R/getSubjRoute.R

Defines functions getSubjRoute

Documented in getSubjRoute

################################################################################
## The function getSubjRoute.
##
## History:
## -----------------------------------------------------------------------------
## Date         Programmer            Note
## ----------   --------------------  ------------------------------------------
## 2021-01-06   Bo Larsen             Initial version
################################################################################

#' Extract the set of animals of the specified route of administration - or just
#' add actual route of administration for each animal.
#'
#' Returns a data table with the set of animals included in the
#' \code{animalList} matching the route of administration specified in the
#' \code{routeFilter}.\cr
#' If the \code{routeFilter} is empty (null, na or empty string) - all rows from
#' \code{animalList} are returned with an additional populated ROUTE column.
#'
#' The route of administration per animal are identified by a hierarchical
#' lookup in these domains
#' \itemize{
#'   \item EX - If a distinct not empty EXROUTE value is found for animal, this
#'   is included in the output.\cr
#'   \item TS - if a distinct TS parameter 'ROUTE' value exists for the study,
#'   this is included in the output.\cr
#' }
#' The comparison of route values is done case insensitive and trimmed for
#' leading/trailing blanks.
#'
#' If input parameter \code{inclUncertain=TRUE}, uncertain animals are included
#' in the output set. These uncertain situations are identified and reported (in
#' column UNCERTAIN_MSG):
#' \itemize{
#'   \item TS parameter ROUTE is missing for study and no EX rows contain a
#'   EXROUTE value for the animal
#'   \item The selected EXROUTE or TS parameter ROUTE value is invalid (not CT
#'   value - CDISC SEND code list ROUTE)
#'   \item Multiple EXROUTE values have been found for the animal
#'   \item Multiple TS parameter ROUTE values are registered for study but no EX
#'   rows contain a EXROUTE value for the animal
#'   \item The found EXROUTE value for animal is not included in the TS
#'   parameter ROUTE value(s) registered for study
#' }
#' The same checks are performed and reported in column NOT_VALID_MSG if
#' \code{routeFilter} is empty and \code{noFilterReportUncertain=TRUE}.
#'
#' @param dbToken Mandatory\cr
#'   Token for the open database connection (see \code{\link{initEnvironment}}).
#' @param animalList  Mandatory, data.table.\cr
#'  A table with the list of animals to process.\cr
#'  The table must include at least columns named 'STUDYID' and 'USUBJID'.
#' @param routeFilter  Optional, character.\cr
#'  The route of administration value(s) to use as criterion for filtering of the
#'  input data table.\cr
#'  It can be a single string, a vector or a list of multiple strings.

### DESCRIPTION OF THE TASK
According to the getSubjRoute documentation, which columns must the animalList table include at minimum?

### GIVEN ENTRIES

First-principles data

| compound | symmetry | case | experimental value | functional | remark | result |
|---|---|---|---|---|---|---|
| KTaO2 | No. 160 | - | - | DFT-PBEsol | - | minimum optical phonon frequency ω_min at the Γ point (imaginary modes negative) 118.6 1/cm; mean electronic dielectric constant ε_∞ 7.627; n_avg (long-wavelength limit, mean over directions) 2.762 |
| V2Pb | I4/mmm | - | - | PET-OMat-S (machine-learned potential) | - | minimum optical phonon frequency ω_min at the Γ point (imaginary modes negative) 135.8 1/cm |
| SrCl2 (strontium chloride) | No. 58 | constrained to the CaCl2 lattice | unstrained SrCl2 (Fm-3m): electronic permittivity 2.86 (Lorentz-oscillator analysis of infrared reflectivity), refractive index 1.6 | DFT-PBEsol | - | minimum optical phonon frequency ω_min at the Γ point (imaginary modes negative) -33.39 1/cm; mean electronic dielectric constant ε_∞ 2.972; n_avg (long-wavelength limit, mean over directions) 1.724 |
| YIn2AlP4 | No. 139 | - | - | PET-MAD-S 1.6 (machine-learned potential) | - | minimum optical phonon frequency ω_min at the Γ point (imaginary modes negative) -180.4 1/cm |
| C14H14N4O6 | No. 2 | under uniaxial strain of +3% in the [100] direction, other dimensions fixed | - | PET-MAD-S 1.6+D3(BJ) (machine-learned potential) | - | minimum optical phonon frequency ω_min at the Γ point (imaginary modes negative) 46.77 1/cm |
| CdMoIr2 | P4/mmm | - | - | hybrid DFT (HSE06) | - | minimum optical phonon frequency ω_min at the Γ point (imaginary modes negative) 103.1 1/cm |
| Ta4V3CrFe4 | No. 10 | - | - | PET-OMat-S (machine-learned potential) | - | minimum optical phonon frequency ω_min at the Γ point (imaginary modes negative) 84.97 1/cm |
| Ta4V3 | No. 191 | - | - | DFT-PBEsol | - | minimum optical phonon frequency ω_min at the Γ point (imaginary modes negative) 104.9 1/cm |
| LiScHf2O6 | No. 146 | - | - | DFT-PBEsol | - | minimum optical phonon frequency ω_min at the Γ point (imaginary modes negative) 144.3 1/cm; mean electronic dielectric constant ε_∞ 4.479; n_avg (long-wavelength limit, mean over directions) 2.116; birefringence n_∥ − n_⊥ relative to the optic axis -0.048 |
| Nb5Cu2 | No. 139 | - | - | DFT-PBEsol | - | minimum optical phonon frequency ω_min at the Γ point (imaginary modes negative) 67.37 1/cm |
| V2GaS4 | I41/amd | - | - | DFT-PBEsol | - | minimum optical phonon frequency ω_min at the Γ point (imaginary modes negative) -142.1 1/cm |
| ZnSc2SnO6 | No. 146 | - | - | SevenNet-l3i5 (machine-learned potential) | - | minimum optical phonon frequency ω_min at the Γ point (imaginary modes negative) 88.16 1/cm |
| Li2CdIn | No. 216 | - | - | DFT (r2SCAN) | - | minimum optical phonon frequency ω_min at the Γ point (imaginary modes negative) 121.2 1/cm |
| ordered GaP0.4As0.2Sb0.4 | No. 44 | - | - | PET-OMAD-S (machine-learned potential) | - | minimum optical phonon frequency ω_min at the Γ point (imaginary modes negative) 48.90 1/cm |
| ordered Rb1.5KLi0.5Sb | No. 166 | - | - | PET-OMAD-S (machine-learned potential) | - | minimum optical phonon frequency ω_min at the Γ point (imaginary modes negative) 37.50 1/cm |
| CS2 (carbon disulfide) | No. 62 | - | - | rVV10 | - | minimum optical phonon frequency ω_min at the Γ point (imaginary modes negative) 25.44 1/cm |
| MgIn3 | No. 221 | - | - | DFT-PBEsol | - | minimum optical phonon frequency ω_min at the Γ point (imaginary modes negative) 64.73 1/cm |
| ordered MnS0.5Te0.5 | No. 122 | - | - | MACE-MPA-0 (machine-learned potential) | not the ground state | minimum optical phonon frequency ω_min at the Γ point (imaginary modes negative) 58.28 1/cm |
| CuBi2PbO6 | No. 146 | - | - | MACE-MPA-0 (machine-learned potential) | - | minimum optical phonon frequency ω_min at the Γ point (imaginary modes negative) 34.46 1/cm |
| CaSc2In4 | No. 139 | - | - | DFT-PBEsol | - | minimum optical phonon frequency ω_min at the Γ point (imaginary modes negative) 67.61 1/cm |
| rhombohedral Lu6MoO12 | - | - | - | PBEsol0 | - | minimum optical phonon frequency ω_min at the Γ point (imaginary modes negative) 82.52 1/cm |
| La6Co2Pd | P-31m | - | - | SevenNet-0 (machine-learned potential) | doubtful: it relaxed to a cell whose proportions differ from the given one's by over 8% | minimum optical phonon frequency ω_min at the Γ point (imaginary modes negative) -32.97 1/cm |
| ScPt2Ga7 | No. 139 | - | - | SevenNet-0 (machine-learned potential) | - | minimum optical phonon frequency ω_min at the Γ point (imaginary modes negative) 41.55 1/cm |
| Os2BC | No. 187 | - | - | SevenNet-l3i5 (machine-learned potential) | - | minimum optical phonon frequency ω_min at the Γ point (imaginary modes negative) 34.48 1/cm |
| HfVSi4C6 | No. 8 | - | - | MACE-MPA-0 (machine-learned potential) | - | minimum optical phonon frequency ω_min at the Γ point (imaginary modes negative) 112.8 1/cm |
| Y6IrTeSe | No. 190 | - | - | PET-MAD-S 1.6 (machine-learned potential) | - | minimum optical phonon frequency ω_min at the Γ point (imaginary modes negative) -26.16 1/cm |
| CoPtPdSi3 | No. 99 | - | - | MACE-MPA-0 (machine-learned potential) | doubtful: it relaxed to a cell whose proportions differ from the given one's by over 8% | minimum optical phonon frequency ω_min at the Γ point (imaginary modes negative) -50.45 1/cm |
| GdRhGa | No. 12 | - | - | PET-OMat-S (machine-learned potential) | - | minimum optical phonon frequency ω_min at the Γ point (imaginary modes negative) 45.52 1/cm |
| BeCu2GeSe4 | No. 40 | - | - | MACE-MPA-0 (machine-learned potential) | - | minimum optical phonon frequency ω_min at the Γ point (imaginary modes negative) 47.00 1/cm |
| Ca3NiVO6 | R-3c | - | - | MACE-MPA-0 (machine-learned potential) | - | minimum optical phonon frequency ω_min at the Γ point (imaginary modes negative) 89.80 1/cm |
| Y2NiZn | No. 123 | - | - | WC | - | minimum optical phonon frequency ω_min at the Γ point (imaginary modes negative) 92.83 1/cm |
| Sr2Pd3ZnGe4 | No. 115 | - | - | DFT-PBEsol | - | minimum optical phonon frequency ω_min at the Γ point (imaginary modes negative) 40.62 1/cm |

### SOLUTION
Columns named 'STUDYID' and 'USUBJID'.